## [Assigned task]
Where a line below includes the word "substitutional", copy that line.

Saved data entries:
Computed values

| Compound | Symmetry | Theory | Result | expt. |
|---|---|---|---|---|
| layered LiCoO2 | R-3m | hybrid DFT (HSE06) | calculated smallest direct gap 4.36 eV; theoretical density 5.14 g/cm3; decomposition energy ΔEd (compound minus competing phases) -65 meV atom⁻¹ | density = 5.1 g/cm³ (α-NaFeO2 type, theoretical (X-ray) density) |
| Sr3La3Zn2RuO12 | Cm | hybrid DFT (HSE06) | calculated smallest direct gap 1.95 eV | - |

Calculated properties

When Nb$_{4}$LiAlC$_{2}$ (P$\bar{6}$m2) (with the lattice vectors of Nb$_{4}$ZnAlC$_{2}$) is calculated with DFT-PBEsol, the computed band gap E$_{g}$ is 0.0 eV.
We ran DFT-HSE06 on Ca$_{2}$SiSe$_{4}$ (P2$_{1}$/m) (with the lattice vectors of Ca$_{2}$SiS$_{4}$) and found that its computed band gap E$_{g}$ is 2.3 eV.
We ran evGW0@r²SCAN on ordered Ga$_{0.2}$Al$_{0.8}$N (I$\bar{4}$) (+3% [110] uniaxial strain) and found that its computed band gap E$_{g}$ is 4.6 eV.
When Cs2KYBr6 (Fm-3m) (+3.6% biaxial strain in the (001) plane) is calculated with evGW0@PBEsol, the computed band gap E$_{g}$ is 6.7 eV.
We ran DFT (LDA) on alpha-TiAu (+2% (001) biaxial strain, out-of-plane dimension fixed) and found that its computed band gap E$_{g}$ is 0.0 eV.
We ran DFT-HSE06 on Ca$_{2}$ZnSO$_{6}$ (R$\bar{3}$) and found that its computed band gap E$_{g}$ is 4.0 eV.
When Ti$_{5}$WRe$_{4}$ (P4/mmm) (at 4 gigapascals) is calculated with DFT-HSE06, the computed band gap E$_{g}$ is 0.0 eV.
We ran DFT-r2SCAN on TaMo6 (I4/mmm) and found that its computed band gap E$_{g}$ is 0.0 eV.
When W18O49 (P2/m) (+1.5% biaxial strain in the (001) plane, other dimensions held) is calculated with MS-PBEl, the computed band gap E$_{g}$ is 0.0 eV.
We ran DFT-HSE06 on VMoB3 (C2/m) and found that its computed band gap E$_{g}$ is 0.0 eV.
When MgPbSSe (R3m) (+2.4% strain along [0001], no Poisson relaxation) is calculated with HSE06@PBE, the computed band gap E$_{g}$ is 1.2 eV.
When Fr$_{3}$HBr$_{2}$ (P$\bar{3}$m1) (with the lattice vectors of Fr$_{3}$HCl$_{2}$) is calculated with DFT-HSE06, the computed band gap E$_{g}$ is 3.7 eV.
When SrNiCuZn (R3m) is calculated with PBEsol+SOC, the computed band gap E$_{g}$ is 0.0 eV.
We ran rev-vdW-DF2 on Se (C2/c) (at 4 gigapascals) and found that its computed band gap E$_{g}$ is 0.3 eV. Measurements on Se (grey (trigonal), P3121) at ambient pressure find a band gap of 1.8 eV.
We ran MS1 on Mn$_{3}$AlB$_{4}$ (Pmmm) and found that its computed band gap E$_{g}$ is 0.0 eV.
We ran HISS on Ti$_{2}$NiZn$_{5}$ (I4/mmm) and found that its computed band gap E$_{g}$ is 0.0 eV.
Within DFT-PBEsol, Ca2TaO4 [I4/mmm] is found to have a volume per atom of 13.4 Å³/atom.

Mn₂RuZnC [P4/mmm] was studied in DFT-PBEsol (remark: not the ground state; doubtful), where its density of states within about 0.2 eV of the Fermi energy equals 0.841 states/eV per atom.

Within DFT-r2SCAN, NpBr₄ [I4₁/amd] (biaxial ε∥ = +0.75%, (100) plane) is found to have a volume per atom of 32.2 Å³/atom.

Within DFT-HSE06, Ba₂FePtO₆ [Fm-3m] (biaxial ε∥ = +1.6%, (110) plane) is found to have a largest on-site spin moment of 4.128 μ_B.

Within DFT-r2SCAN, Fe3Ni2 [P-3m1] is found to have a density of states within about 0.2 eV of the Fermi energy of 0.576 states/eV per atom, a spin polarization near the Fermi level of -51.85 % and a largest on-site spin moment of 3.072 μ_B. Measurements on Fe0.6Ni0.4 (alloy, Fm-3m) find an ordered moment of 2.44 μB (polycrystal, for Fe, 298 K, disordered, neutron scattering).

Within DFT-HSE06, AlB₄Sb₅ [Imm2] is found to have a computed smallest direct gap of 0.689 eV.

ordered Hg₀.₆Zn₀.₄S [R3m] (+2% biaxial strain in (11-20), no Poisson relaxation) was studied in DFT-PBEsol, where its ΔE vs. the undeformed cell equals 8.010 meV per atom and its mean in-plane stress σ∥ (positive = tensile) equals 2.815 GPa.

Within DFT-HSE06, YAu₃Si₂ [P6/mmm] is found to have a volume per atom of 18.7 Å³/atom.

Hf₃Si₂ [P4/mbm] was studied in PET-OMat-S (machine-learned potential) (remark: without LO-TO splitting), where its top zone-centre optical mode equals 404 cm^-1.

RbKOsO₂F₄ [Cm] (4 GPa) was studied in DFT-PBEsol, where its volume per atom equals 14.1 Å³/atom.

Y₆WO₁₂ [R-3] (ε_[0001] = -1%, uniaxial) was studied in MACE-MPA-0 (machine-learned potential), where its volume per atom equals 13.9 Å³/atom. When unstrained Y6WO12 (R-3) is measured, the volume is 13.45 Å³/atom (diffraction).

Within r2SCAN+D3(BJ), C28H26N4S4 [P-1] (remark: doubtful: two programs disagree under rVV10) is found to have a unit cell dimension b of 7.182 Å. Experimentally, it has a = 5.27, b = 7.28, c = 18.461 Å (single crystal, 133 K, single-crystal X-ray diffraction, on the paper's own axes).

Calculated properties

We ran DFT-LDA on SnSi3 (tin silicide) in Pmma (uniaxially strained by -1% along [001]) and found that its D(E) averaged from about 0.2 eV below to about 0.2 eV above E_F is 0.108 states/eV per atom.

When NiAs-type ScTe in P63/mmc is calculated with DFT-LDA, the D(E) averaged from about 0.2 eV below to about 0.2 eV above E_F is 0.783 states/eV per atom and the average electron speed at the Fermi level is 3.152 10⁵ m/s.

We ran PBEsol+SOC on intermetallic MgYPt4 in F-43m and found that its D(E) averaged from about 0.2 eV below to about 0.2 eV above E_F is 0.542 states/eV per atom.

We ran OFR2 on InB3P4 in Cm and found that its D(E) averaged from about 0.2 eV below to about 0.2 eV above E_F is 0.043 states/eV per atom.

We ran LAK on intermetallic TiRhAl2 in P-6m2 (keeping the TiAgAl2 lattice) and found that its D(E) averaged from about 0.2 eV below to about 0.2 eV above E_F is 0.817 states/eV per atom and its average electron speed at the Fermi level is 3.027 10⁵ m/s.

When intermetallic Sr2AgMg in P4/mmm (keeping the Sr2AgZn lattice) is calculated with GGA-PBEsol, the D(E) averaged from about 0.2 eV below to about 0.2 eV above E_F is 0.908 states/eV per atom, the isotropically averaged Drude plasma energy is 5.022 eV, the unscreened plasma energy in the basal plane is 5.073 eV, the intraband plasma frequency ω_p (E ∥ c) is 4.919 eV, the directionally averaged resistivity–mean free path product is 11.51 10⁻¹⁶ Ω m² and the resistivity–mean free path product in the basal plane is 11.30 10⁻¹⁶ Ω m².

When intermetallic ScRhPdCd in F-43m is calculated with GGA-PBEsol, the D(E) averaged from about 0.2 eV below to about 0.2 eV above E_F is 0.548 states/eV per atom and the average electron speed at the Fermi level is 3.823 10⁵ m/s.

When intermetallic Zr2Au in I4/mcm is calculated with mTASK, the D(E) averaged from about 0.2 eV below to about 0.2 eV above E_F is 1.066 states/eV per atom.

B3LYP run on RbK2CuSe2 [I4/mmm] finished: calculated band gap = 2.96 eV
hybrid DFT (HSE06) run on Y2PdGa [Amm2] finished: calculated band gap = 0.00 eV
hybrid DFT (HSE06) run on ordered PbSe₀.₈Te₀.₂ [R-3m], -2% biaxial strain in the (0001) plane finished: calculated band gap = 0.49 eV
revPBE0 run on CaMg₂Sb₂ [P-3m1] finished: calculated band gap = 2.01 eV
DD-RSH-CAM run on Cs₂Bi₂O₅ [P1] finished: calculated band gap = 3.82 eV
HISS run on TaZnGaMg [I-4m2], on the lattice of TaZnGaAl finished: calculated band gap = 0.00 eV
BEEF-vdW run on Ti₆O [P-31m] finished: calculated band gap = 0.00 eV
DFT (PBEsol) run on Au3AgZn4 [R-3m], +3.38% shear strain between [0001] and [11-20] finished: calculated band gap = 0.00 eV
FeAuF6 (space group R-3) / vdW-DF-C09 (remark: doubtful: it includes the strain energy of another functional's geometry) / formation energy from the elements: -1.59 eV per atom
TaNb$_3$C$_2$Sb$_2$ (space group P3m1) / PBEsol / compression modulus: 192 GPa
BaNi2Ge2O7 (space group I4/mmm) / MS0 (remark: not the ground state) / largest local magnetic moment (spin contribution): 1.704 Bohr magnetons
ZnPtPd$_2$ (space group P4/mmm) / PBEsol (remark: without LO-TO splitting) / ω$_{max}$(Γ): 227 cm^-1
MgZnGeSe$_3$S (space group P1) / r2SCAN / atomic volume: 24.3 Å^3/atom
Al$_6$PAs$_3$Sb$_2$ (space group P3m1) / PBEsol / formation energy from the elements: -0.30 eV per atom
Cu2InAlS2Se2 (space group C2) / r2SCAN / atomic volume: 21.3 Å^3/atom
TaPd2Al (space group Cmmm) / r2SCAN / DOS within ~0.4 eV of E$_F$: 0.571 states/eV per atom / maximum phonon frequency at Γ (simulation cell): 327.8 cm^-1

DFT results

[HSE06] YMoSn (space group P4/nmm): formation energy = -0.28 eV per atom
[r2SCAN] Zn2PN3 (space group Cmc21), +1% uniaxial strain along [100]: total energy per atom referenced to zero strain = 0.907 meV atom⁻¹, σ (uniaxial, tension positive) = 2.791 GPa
...
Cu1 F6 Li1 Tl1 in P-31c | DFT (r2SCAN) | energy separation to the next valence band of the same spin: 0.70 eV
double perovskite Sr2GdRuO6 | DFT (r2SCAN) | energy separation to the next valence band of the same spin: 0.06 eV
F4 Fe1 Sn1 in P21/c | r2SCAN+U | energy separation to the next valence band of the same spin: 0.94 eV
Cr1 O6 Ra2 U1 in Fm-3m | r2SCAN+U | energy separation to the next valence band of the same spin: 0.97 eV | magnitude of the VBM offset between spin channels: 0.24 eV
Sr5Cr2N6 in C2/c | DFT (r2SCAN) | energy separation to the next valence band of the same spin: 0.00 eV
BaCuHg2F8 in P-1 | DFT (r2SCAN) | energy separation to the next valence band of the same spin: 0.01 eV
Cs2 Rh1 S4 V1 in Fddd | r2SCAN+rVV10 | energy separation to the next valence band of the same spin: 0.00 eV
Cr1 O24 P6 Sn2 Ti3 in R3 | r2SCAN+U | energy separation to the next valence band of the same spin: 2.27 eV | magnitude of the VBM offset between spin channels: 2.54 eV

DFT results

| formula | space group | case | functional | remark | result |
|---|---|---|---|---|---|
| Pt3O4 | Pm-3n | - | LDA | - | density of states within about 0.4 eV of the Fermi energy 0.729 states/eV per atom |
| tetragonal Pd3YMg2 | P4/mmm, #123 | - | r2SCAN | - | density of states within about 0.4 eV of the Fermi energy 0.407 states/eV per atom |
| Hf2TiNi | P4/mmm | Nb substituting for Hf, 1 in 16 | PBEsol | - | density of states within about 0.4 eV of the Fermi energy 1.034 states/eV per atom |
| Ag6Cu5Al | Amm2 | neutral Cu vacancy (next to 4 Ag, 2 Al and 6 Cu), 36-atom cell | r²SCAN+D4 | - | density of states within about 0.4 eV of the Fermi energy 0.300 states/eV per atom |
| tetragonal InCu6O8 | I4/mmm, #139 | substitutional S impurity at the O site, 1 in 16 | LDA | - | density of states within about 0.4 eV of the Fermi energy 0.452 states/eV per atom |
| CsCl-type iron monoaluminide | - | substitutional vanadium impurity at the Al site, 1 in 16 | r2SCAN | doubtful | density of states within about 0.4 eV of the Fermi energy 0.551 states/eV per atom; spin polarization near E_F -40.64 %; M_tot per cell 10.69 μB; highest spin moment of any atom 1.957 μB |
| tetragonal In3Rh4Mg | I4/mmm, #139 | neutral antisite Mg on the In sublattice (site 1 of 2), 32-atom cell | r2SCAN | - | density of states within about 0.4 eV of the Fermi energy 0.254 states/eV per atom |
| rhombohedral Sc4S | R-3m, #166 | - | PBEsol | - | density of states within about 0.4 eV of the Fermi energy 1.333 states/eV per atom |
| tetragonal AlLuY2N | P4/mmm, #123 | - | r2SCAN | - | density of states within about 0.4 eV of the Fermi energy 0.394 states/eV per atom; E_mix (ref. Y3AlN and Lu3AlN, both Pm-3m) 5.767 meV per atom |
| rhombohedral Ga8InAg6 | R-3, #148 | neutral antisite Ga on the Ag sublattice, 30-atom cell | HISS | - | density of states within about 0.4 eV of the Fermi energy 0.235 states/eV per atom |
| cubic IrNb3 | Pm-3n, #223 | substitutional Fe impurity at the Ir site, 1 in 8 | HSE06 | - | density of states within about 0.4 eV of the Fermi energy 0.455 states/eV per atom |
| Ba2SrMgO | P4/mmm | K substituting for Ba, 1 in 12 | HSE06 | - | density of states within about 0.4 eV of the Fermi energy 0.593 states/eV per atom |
...
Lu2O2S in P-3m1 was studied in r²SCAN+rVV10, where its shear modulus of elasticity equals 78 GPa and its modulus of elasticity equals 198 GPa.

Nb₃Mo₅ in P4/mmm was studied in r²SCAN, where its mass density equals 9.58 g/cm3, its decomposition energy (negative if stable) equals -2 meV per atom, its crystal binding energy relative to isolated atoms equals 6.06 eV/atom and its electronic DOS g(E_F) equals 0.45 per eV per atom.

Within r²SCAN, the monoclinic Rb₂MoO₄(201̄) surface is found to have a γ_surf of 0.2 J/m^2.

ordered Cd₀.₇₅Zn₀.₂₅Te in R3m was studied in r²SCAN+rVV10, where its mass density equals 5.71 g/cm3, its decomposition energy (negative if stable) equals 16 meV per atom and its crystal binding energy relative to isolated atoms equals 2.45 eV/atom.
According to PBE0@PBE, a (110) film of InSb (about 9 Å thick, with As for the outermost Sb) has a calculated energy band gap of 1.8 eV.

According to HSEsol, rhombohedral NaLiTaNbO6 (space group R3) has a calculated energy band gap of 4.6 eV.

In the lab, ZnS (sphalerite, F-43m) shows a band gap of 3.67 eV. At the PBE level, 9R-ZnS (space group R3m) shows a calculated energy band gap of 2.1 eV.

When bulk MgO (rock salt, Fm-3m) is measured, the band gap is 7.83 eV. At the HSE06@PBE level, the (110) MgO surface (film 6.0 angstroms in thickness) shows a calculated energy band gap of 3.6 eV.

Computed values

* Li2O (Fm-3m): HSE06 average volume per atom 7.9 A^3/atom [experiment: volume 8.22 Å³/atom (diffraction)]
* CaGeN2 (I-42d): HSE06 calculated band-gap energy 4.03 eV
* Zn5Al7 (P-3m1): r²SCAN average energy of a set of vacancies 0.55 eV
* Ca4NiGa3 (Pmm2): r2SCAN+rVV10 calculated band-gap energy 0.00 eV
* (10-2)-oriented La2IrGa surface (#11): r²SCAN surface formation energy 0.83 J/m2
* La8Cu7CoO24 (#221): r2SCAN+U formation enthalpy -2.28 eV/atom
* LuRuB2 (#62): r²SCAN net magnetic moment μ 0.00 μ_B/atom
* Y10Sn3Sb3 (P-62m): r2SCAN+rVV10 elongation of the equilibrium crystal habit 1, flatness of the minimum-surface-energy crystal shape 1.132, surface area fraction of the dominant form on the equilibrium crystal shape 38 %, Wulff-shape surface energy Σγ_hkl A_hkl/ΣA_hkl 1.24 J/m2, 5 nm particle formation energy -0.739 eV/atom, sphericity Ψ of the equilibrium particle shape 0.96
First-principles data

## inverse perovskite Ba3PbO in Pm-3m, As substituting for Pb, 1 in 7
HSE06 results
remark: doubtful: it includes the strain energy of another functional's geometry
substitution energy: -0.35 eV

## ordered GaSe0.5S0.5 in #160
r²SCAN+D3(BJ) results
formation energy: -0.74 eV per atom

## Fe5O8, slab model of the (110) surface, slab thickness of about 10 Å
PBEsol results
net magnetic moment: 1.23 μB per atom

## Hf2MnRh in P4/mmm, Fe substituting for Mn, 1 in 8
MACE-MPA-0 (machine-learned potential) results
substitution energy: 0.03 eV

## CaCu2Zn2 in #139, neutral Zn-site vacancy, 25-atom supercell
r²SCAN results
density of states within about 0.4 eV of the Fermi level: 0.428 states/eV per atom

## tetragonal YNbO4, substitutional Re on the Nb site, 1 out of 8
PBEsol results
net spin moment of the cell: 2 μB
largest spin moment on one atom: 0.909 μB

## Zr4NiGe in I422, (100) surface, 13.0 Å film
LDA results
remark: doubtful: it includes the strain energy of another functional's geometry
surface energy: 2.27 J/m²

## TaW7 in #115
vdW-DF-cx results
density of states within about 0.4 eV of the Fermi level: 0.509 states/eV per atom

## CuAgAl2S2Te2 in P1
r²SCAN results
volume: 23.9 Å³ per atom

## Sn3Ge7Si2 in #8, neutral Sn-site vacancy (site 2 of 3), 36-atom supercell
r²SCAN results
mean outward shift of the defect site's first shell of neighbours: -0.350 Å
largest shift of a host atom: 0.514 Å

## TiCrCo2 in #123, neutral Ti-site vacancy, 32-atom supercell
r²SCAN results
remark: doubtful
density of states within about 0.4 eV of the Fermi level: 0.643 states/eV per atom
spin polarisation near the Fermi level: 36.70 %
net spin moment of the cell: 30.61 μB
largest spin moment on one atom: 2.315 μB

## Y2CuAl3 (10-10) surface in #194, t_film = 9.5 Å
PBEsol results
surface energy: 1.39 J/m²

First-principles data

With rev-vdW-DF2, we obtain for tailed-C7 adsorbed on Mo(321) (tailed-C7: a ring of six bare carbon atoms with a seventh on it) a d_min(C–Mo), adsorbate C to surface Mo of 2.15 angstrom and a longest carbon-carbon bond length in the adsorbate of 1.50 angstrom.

## [Answer to this problem]
| tetragonal InCu6O8 | I4/mmm, #139 | substitutional S impurity at the O site, 1 in 16 | LDA | - | density of states within about 0.4 eV of the Fermi energy 0.452 states/eV per atom |
| CsCl-type iron monoaluminide | - | substitutional vanadium impurity at the Al site, 1 in 16 | r2SCAN | doubtful | density of states within about 0.4 eV of the Fermi energy 0.551 states/eV per atom; spin polarization near E_F -40.64 %; M_tot per cell 10.69 μB; highest spin moment of any atom 1.957 μB |
| cubic IrNb3 | Pm-3n, #223 | substitutional Fe impurity at the Ir site, 1 in 8 | HSE06 | - | density of states within about 0.4 eV of the Fermi energy 0.455 states/eV per atom |
## tetragonal YNbO4, substitutional Re on the Nb site, 1 out of 8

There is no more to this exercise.